Are you on a board? Some people may hear ‘best board practices’ and may think of surfing. Well, that’s far less likely when you belong to the board of your condo or your co-op, as you immediately equate the word board with your position on it!

Whether you’ve been a member for some time or recently became a new member of one, it never hurts to find out more about what being on a board entails and how you can pursue the best practices in order to always be sure that your building is running smoothly.


What do you do at the annual board meeting and when does that happen? Most boards have annual meetings where the purpose is to discuss the finances and goings-on of the past year as well as vote on the new board. When this meeting will be held and whether it’s on a specific date is usually specified in the bylaws. However, it is recommended that the best time to hold a meeting is in May or June to benefit the shareholders.

It’s also important to double-check whether the date of the meeting works for the building. Annual meetings are often delayed when the financial status of the building and the details of that are not available yet or ready. In that case, meetings can be delayed. In this case, the shareholders should be informed of the delay and the reasons for it. Then the meeting can be scheduled for when the finances are ready or any other issues are resolved.

The annual meeting is also a chance to review the meetings of the past year or resolve any other building problems. Now is the time when the board members and shareholders communicate. It’s also a good time to review the bylaws of the building and consider any potential amendments or improvements.

What about the board of directors? The emphasis should always be on members that want to do their part to help benefit the building and the community that lives there. Prospective applicants need to be screened based on their merits and cannot be discriminated. However, if the board does not like the application, then an interview should not be pursued.

Discussions about board packages should be done via conference calls as they are more productive than group emails. Emails should always be professional in conduct if you are going to pursue them. Monthly meetings should be scheduled when management reports are ready to be more productive as well. Consider placing a summary of one page on the front of the report so that the main things covered in the report are readily available.
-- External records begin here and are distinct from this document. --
Calculated properties

Compound, Space group, Case, Functional, Result, experiment
MoW3Se6Te2, No. 25, "under uniaxial strain of +2% in the [001] direction, other dimensions fixed", LDA, hole mass (harmonic mean over directions) 0.988 m_e, -
SbNbP2Cl2, No. 187, at p = 2 GPa, PBE+D3(BJ), change in volume -5.346 %, -
tin dioxide, No. 180, -, PBE, volume 23.2 Å³ per atom, SnO2 (P42/mnm): volume 11.92 Å³/atom (diffraction)
Sr3GeSe4, No. 221, -, PBEsol, shear modulus (Hill average) 28.37 GPa; Young's modulus (Hill average) 71.14 GPa; elastic constant C11 115.3 GPa; elastic constant C12 14.64 GPa; elastic constant C44 18.95 GPa, -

At the r²SCAN level, CuCo2IrTe6 (space group P-31m, no. 162) shows a net magnetic moment of 0.0 μB/atom.

According to HSE, KCuO (space group I4/mmm) has a net magnetic moment of 0.0 μB/atom.

At the r²SCAN level, Mo2AlC (space group P-6m2, no. 187) shows a net magnetic moment of 0.0 μB/atom.

At the r²SCAN level, ordered Sc2Se2.5S0.5 (space group C2/m, no. 12) shows a net magnetic moment of 0.0 μB/atom.

At the rev-vdW-DF2 level, Sr4Sm4Ga3AlO16 (space group P-1) (remark: 4f moments left out) shows a net magnetic moment of 0.0 μB/atom.

According to r²SCAN, RbHf8Nb3N12 (space group P-6m2, no. 187) has a net magnetic moment of 0.0 μB/atom.

At the r²SCAN level, ordered Sc0.2Ga0.8N (space group R3m, no. 160) shows a net magnetic moment of 0.0 μB/atom.

At the SCAN level, rock-salt LaO shows a net magnetic moment of 0.0 μB/atom.

At the r²SCAN level, Sr23HgSi8O40 (space group P2, no. 3) shows a net magnetic moment of 0.0 μB/atom.

According to r2SCAN+rVV10, Rb2Li4VSbS8 (space group P-42m) has a net magnetic moment of 0.0 μB/atom.

According to r2SCAN+rVV10, Hg4Zn3BeSe8 (space group P1) has a net magnetic moment of 0.0 μB/atom.

At the r2SCAN+rVV10 level, CuHgInTe3 (space group Cm, no. 8) shows a net magnetic moment of 0.0 μB/atom.

According to r2SCAN+rVV10, HfSb (space group P6_3/mmc, no. 194) has a net magnetic moment of 0.0 μB/atom.

According to r²SCAN, Sc4C2SbHF (space group P6_3mc, no. 186) has a net magnetic moment of 0.0 μB/atom.

At the r²SCAN level, Pd6BiAs2 (space group P-62m, no. 189) shows a net magnetic moment of 0.0 μB/atom.

According to r2SCAN+rVV10, Be3CdPo4 (space group I-42m, no. 121) has a net magnetic moment of 0.0 μB/atom.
Formula; Symmetry; Functional; Lightness (L*); CIELAB a* (+ red, − green); b*; Chroma in the CIE L*a*b* colour space
tetragonal YPdPt2; P4/mmm, no. 123; r2SCAN; 79; -1; -1; 2
tetragonal Ti6FeCo; I4/mmm, no. 139; r2SCAN; 78; 0.00; 2; 2
tetragonal La4GaGe2; I-42d, no. 122; r2SCAN; 75; -1; 3; 3
orthorhombic BaAgSi2; Cmcm, no. 63; r2SCAN; 70; 3; -1; 3
MnNi4; I4/m; r2SCAN; 84; 0.00; 4; 4
FePdAu2; P4/mmm; r2SCAN; 81; 2; -1; 3
tetragonal Ca3LaMg4; P4/mmm, no. 123; r2SCAN; 81; 3; 1; 3
tetragonal La8Si5As; I-4, no. 82; r2SCAN; 72; 0.00; -1; 1
orthorhombic Co3Ge; Cmcm, no. 63; r2SCAN; 80; -4; 3; 5
Ca2MgPt3Al4; P-4m2; r2SCAN; 87; -1; 11; 11
hexagonal MnGa2Al6; P-62m, no. 189; r2SCAN; 89; 0.00; -3; 3
monoclinic Sc6PSe3S2; C2/m, no. 12; r2SCAN; 62; 17; 28; 33
tetragonal CaCu8P4; I4/m, no. 87; r2SCAN; 72; 0.00; -1; 1
orthorhombic La6Ge2Si; Immm, no. 71; r2SCAN; 79; 3; 3; 4
orthorhombic GaSbS; Cmc21, no. 36; r²SCAN+rVV10; 74; 4; 16; 17
monoclinic Sc6Ge2Se3S; C2/m, no. 12; r2SCAN; 69; 0.00; 7; 7
tetragonal La2MgPd4Sn3; P-4m2, no. 115; r2SCAN; 76; -5; 19; 20
rhombohedral Sc4PdGaAl2; R-3m, no. 166; r2SCAN; 76; 0.00; 4; 4
tetragonal Ti3CoIr2; P4/mmm, no. 123; r2SCAN; 77; 2; 0.00; 2
orthorhombic Sc2Pt3Si5; Ibam, no. 72; r2SCAN; 76; 1; 0.00; 1
orthorhombic Nb3Rh3Ir2; Pmmm, no. 47; r2SCAN; 83; 0.00; -1; 1
tetragonal YScPd2; P4/mmm, no. 123; r2SCAN; 73; 6; 18; 19
tetragonal BaRh2Sb2; P4/nmm, no. 129; r2SCAN; 73; -2; 11; 12
tetragonal Sc4HfPd5; P4/mmm, no. 123; r2SCAN; 71; 8; 30; 31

First-principles data

| Formula | Space group | Functional | Result |
|---|---|---|---|
| Nb₃Se₂ | I4/mmm | DFT-LDA | average DOS within approximately ±0.2 eV of the Fermi level 0.440 states/eV per atom |
| Ni₃Ba₂O₈ | C2/m | r²SCAN | volume 13.1 Å³/atom |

Simulation summary

trigonal In5AlN6 [P3m1, no. 156]; GFN1-xTB (tight binding); elastic stiffness c44: 23.98 GPa; Poisson's ratio ν_H in the Hill approximation: 0.335; Vickers hardness (empirical model): 4.433 GPa; v_L (polycrystal): 4.541 km/s; transverse sound velocity v_t of the polycrystalline aggregate: 2.264 km/s; θ_D from elastic constants: 296.8 K
cubic NiSi2 [Fm-3m, no. 225], +1.5% biaxial strain in the (111) plane; GFN1-xTB (tight binding); average volume per atom: 15.1 Å³ per atom; vs measured: unstrained NiSi2 (Fm-3m): volume = 13.17 Å³/atom (diffraction)
AgAuSe [Cmcm]; PBEsol (remark: doubtful); G_H: 10.94 GPa; E_VRH: 30.06 GPa; Poisson's ratio ν_H in the Hill approximation: 0.374; v_L (polycrystal): 2.355 km/s; transverse sound velocity v_t of the polycrystalline aggregate: 1.058 km/s; θ_D from elastic constants: 127.3 K
hexagonal ordered Ge0.75Si0.25 [P-6m2, no. 187], +2% uniaxial strain along [0001]; HSE06; calculated minimum direct band gap: 1.064 eV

Simulation summary

DFT (r2SCAN) run on Pt4Ag [I4/m], (101) surface, 9.9 Å film finished: mean NN distance = 2.653 Å, film thickness t from the outermost nuclear positions = 8.740 Å, shortest interatomic distance d_min = 2.599 Å
DFT (PBEsol) run on CrAsSe [Pca2₁, No. 29], neutral Se monovacancy (V_Se), 24-atom simulation cell finished: mean radial displacement of the defect's first coordination shell (positive outward) = 0.022 Å, max. displacement of host atoms = 0.071 Å
HSE03 run on Mg₂Cd₂SeTe₃ [R3m, No. 160], Bi-on-Te substitution (Bi_Te) (site 1 of 3), substitution level 1/12 finished: calculated maximum bandgap in the neighbourhood of the Fermi energy = 0.933 eV, calculated energy gap between occupied and unoccupied states = 0.000 eV
r2SCAN+rVV10 run on ordered In₀.₈Al₀.₂As(100) surface [I4̄, No. 82], film thickness 9.5 Å finished: specific surface energy = 1.01 J m⁻²
TM run on NbW₂Si₆ [I4/mmm, No. 139] (remark: doubtful: it includes the strain energy of another functional's geometry) finished: E_f = -0.58 eV per atom
N12 run on Ca₂ZnCu₁₁Ge₄ [I4/mmm, No. 139] (remark: doubtful: it includes the strain energy of another functional's geometry) finished: E_f = -0.19 eV per atom
PET-MAD-S 1.6 (machine-learned potential) run on Hf2TaNbGe2 [Immm], Sc substituting for Hf, 1 in 10 finished: substitution energy = -0.13 eV
hybrid DFT (HSE06) run on Ca₅Au₂ [P1̄, No. 2], Sr-on-Ca substitution (Sr_Ca) (3-fold site), substitution level 1/20 finished: density of electronic states g(E) within roughly 0.4 eV on either side of the Fermi level = 0.655 states/eV per atom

Housing minutes should be accessible to all, but avoid publishing them online. Instead, have them available in the office of the managing agent. When working with professionals, remember that relying on people such as the accountant, management agent, and attorney is key to board operations proceeding smoothly. Boards should take advantage of their resources and delegate responsibilities accordingly.

Good board practices are essential to having a fully operational building that’s pleasant to reside in. Whether covering minutes, applications, rejections, and more, a proactive board adheres to the bylaws while constantly attempting to maintain the building and make it a better place for everyone to live.